WEIPPE, Idaho – The re-enactment of the first meeting between frontier explorers Lewis and Clark and the Nez Perce tribe was played out in a northern Idaho meadow with a cast of some 600 spectators joining in the commemoration of the 200th anniversary of the historic moment.

The re-enactment this week was part of the bicentennial trek of the Corps of Discovery through Idaho on its way west, retracing the steps taken two centuries ago by Meriwether Lewis and William Clark. President Thomas Jefferson sent the explorers on the 1803-1806 journey to the just-acquired Louisiana Purchase to discover what the U.S. had bought, to learn about the inhabitants, to seek a water route to the Pacific Ocean and to catalog the plants, rocks, soils and animals they found.

Re-creating what history has recorded of the Sept. 20, 1805, event, the great-great-great-grandson of William Clark topped a grassy hill in a meadow several miles outside of Weippe. Hundreds of schoolchildren, local residents and history buffs had walked the route in advance of Bud Clark and sat around the meadow to watch.

Clark rode on horseback into the camp of the descendants of Watkuweis, the Nez Perce woman who urged the tribe to trust Lewis and Clark two centuries ago. Ralph and Gloria Johnson and their grandsons represented Watkuweis, an ancestor of Gloria’s.

The re-enactment had Clark carefully approaching the Indian children playing in the meadow, giving them ribbons and encouraging them to take word home that visitors had arrived.
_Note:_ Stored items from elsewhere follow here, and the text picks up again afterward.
Relaxed point defects in BaHgS2 (Pa-3)

Each is one defect in a periodic cell, named by the atoms that it adds and removes. Nearby atoms may have rearranged, and its site needn't be the most stable one. Unless it was free, the lattice is the bulk crystal's, which may come from another functional.

One Hg vacancy (Ba16Hg15S32, net moment 2 μB), relaxed in r2SCAN+rVV10:
63
Lattice="7.7858 -7.7858 -7.7858 7.7858 7.7858 -7.7858 7.7858 7.7858 7.7858" pbc="T T T"
Ba 11.696 -0.005 -11.683
Ba 15.645 3.856 -11.613
S 14.229 1.326 -10.332
S 10.35 1.341 -9.13
S 16.964 5.273 -9.1
Ba 7.786 0 -7.786
Hg 11.704 0.028 -7.752
Ba 11.674 3.91 -7.791
Hg 15.606 3.918 -7.758
Hg 19.459 7.747 -7.782
Hg 7.782 -3.887 -7.747
Ba 11.642 -3.827 -7.713
S 13.025 6.443 -6.46
S 6.447 -5.247 -6.389
S 13.059 -1.314 -6.394
S 6.46 2.547 -6.443
S 14.227 2.565 -6.445
S 20.819 6.389 -6.447
S 9.1 -1.392 -5.273
S 18.118 2.56 -5.263
S 10.346 2.523 -5.239
S 9.183 6.447 -5.247
S 16.912 6.441 -5.221
S 18.094 10.333 -5.226
Hg 3.893 -3.893 -3.893
Ba 11.613 -0.073 -3.856
Hg 7.758 -0.034 -3.918
Hg 15.533 0.004 -3.899
Hg 3.893 3.893 -3.893
Ba 7.791 3.897 -3.91
Hg 11.679 3.893 -3.893
Ba 15.567 3.889 -3.876
Hg 7.825 7.782 -3.887
Hg 15.599 7.82 -3.868
Ba 11.744 7.859 -3.93
S 5.263 -2.547 -2.56
S 6.445 1.344 -2.565
S 14.174 1.339 -2.538
S 5.239 5.226 -2.523
S 13.012 5.263 -2.547
S 14.258 9.178 -2.513
S 10.299 9.1 -1.392
S 16.91 13.033 -1.397
S 10.332 1.343 -1.326
S 2.538 1.397 -1.339
S 9.13 5.221 -1.341
S 16.897 5.239 -1.343
Ba 11.715 11.613 -0.073
Ba 0 0 0
Hg 3.899 0.039 -0.004
Ba 7.786 0 0
Hg 7.752 3.868 -0.028
Ba 11.683 3.876 0.005
Ba 7.786 7.786 0
Hg 11.654 7.758 -0.034
Hg 15.575 11.673 -0.039
S 6.394 2.513 1.314
S 13.007 6.445 1.344
S 2.377 2.377 2.377
S 9.129 6.46 2.547
Ba 7.713 3.93 3.827
Ba 11.662 7.791 3.897
S 5.409 5.409 5.409

Relaxed structures from a DFT study of the gas-phase ligand exchange TaBr5 + AlH(CH3)2 → TaHBr4 + Al(CH3)2Br

They can include metastable forms and fragments. Learned potentials proposed many of the starting structures.

An intermediate (1 Al, 5 Br, 2 C, 7 H and 1 Ta atoms, singlet), relaxed in ωB97X-D3(BJ):
16
pbc="F F F"
Ta 0.871 -1.841 1.148
Br 1.749 -3.59 -0.256
Br 2.927 -0.519 0.951
Br -0.228 0.384 2.156
Br -1.435 -2.62 0.844
Br 1.182 -2.604 3.426
Al -0.332 0.701 -0.248
C 0.951 2.041 -0.821
H 0.448 3.008 -0.989
H 1.425 1.752 -1.775
H 1.757 2.199 -0.089
C -2.156 0.509 -0.888
H -2.811 0.007 -0.159
H -2.591 1.498 -1.113
H -2.189 -0.081 -1.82
H 0.432 -0.842 -0.368

The reactants' complex (1 Al, 5 Br, 2 C, 7 H and 1 Ta atoms, singlet), relaxed in ωB97X-D3(BJ):
16
pbc="F F F"
Ta 1.805 0.65 0.603
Br 1.261 2.843 -0.342
Br 1.693 -1.746 1.124
Br -0.352 0.931 2.165
Br 2.938 1.402 2.62
Br 3.88 0.432 -0.653
Al -1.315 0.42 0.033
C -2.268 -1.267 0.184
H -1.635 -2.052 0.631
H -2.613 -1.632 -0.799
H -3.162 -1.159 0.821
C 0.374 -0.052 -1.147
H 0.105 -1.111 -1.262
H -0.172 0.569 -1.882
H 1.399 0.017 -1.564
H -1.938 1.757 -0.531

The Corps of Discovery members then gave the tribal members a flag and other trinkets in exchange for a map to the Columbia River, food and friendship.

The event was staged by the Discovery Expedition, a re-enactment group out of St. Charles, Mo., and the Bitterroot Corps, an Idaho re-enactment group.

“It’s a once-in-a-lifetime opportunity,” Martin Aubuchon, 52, a civil engineer from St. Louis, told the Lewiston Tribune. He played the role of the corps’ civil engineer, Pvt. John B. Thompson. It was his first time visiting Idaho.